Using the comment thread on rational inequalities, answer these questions:
1. In the first comment, which question number is said to have a wrong factorisation but a correct solution?
2. Which team name appears in the sign-off after "Cheers"?
3. Which three squared denominators are given as examples in the last reply?

**Selected passage**.
◆ ◆ ◆ ◆ ◆ ◆ ◆

1. There are some mistakes in your working out:
– Q2: factorisation of the quadratic is wrong, however solution is correct.
-Q3: Solution is wrong as x>4 would be solution rather than x<4

1. Hi Nathan.

Thank you so much for pointing out these mistakes and we really appreciated that. While we discovered more minor mistakes as well, all the bugs are now amended.
Thanks again, Nathan

PS It would be greatly appreciated if you could get back to us for further mistakes and/or feedback!

Cheers iitutor team

2. What if we have a quadratic function in the denominator do we still follow same method?

1. Thanks for reaching out. yes it will be the same way. Square of the whole quadratic denominators will need to be multiplied for both sides.

3. You cannot solve Rational Inequalities with a variable in the denominator like this.
The problem is that you don’t know whether expression in the denominator is neg or pos.
If you use your method of solving the inequality and it happens that the denominator expression is pos, you might get the correct answer in some cases, BUT that is misleading as in some cases the solution lies in the denominator expression being a neg and your solution will be incorrect.
Your calculation method is correct, but the mathematical principal behind it is wrong.
An important first principle is to never, never, never just multiply the equation out because we are dealing with an inequality which is a bit more tricky than a normal equation!
If you don’t know whether the expression in the denominator is neg or pos, you must check out both and apply your mind to which present the correct solution.

1. Thanks for reaching out. The method that used in this article, is to multiply squared of the denominators, such as $(x-2)^2, x^2, (x+2)^2$ and so to ensure the solution works always regardless of its sign either positive or negative as squared is always positive. You have pointed that you don’t know whether the denominators is negative or positive. However, it is true, that is why the squared of the denominators is begin multiplied, which gives positive signs allways.

Hope this helps.

◆ ◆ ◆ ◆ ◆ ◆ ◆

**Available data**.

MgPt4Zn2Ge in P4/mmm / DFT (r2SCAN) / heat of formation: -0.59 eV atom⁻¹
Bi2AlS4Cl in C2/m / r2SCAN with spin–orbit coupling / bandgap (r2SCAN, SOC included): 1.78 eV
Na7O2(PO4) in Ibam / DFT (r2SCAN) / P 3p orbital occupancy per atom: 1.1 / centroid of the occupied P 3p PDOS (E_VBM = 0): -6.76 eV / O 2p orbital occupancy per atom: 5.2 / centroid of the occupied O 2p PDOS (E_VBM = 0): -3.01 eV
RbNaTcCl6 in P-31c / r2SCAN+rVV10 / in-plane (ab) electron effective mass: 15 m₀ / m_e*[001]: 37 m₀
Within HSE06+D3, C2H9N4O4P in Cc, No. 9 is found to have a calculated minimum direct band gap of 6.603 eV.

◆ ◆ ◆ ◆ ◆ ◆ ◆

**Result for this exercise**.
1. Q2
2. iitutor
3. $(x-2)^2$, $x^2$ and $(x+2)^2$